PROBLEM TO SOLVE
Transcribe the stretch of entries below from the line with "Te 4.232 -4.886 -16.348" through the line with "Se 2.098 -1.233 -6.21", exactly and with both ends included; leave out all other lines.

STUDY MATERIAL
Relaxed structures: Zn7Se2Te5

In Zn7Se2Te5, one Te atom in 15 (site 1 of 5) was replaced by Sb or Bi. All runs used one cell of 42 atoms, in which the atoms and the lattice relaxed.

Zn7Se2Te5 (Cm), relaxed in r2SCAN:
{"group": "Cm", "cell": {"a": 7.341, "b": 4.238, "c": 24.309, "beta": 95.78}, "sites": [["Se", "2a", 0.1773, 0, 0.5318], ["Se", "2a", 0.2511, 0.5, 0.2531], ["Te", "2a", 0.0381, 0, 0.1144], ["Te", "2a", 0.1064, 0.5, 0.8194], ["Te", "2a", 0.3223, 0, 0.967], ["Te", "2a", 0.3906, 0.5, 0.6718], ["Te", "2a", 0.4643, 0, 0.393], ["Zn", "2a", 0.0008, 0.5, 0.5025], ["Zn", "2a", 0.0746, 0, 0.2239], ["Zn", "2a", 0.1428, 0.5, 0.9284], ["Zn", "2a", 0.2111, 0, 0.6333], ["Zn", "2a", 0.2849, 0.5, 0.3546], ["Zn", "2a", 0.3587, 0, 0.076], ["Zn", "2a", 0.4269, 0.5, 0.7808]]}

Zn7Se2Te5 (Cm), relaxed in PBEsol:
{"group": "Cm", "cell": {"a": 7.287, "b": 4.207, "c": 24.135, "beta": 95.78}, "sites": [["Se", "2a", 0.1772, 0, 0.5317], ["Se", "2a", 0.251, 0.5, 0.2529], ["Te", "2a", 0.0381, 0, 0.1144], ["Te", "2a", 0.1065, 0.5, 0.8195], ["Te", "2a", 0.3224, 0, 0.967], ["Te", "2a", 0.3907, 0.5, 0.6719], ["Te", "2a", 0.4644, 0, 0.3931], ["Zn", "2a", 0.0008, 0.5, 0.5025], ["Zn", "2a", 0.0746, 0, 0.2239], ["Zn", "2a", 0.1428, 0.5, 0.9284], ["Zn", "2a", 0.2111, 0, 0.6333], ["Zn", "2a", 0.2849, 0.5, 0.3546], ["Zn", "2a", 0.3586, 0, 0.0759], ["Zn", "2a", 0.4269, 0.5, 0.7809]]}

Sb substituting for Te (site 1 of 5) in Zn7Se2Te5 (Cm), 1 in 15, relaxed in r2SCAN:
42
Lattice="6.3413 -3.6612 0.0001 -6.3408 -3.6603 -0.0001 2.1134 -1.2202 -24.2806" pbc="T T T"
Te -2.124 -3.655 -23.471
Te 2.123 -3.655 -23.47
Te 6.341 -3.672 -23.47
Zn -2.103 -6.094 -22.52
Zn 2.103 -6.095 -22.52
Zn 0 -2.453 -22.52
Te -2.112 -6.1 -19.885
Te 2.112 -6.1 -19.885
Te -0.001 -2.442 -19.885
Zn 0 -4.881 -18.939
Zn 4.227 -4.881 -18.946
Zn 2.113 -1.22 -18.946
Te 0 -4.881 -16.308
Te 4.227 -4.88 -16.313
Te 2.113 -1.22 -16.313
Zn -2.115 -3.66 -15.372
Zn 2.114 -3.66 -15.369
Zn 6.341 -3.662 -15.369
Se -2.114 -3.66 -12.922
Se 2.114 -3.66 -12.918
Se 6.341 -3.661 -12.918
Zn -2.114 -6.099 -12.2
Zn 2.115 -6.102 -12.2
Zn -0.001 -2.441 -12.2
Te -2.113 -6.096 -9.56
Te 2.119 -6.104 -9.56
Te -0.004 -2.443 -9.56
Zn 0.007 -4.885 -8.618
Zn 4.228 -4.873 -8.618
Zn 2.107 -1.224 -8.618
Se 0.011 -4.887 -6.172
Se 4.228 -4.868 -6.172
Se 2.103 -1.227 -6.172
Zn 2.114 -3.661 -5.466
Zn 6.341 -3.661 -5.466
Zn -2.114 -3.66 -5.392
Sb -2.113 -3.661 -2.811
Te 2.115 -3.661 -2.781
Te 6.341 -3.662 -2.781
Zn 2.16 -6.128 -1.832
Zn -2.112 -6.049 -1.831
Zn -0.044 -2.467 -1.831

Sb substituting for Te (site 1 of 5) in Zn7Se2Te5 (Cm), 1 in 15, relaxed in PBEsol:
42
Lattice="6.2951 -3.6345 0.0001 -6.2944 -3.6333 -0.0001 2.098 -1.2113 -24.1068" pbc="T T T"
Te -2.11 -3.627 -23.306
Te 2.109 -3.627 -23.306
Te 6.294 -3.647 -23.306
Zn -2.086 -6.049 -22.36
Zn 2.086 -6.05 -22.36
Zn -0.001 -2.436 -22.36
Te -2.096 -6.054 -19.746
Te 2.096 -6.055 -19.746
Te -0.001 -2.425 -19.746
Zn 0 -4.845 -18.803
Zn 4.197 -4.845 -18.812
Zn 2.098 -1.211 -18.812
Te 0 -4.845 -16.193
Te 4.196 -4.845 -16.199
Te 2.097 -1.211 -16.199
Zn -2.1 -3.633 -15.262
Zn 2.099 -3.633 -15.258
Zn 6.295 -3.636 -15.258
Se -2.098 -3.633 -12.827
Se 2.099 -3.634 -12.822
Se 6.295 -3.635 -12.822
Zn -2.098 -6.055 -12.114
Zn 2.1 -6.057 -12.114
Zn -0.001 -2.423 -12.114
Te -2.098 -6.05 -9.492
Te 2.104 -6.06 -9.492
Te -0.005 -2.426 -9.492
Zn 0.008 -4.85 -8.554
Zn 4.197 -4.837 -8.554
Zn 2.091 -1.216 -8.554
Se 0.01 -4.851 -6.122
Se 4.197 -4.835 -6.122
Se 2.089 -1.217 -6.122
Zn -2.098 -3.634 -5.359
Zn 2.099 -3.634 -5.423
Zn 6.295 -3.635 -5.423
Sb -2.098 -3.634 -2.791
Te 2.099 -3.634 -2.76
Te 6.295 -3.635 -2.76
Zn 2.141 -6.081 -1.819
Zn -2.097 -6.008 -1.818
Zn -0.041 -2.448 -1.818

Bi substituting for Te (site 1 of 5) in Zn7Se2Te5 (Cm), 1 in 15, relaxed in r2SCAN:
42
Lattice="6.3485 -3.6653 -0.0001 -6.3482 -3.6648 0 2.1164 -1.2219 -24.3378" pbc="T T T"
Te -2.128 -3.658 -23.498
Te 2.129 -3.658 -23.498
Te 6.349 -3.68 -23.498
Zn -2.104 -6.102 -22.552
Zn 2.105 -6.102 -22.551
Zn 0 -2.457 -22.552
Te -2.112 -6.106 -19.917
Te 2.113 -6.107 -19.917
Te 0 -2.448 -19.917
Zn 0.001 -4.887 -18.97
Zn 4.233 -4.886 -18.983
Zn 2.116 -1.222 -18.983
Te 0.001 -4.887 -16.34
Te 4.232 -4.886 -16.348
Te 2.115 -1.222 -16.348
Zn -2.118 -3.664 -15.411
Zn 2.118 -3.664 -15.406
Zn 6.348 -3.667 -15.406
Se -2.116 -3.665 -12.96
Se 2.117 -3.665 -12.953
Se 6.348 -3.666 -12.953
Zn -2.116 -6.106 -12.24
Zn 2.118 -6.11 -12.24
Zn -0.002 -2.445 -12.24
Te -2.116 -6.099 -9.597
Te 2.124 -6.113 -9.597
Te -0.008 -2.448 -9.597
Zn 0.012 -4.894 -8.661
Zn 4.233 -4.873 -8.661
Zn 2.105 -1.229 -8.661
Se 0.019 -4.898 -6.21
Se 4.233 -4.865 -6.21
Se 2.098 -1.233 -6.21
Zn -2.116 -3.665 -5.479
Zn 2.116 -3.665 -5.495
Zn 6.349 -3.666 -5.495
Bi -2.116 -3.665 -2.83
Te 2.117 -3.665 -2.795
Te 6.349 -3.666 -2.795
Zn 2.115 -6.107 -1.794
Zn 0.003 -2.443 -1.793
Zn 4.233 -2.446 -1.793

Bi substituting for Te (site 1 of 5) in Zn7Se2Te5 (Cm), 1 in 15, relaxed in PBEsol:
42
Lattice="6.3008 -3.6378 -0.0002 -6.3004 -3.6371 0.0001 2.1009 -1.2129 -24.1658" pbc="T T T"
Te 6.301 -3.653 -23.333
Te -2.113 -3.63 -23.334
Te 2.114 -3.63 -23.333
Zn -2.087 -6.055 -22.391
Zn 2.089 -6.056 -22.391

TASK SOLUTION
Te 4.232 -4.886 -16.348
Te 2.115 -1.222 -16.348
Zn -2.118 -3.664 -15.411
Zn 2.118 -3.664 -15.406
Zn 6.348 -3.667 -15.406
Se -2.116 -3.665 -12.96
Se 2.117 -3.665 -12.953
Se 6.348 -3.666 -12.953
Zn -2.116 -6.106 -12.24
Zn 2.118 -6.11 -12.24
Zn -0.002 -2.445 -12.24
Te -2.116 -6.099 -9.597
Te 2.124 -6.113 -9.597
Te -0.008 -2.448 -9.597
Zn 0.012 -4.894 -8.661
Zn 4.233 -4.873 -8.661
Zn 2.105 -1.229 -8.661
Se 0.019 -4.898 -6.21
Se 4.233 -4.865 -6.21
Se 2.098 -1.233 -6.21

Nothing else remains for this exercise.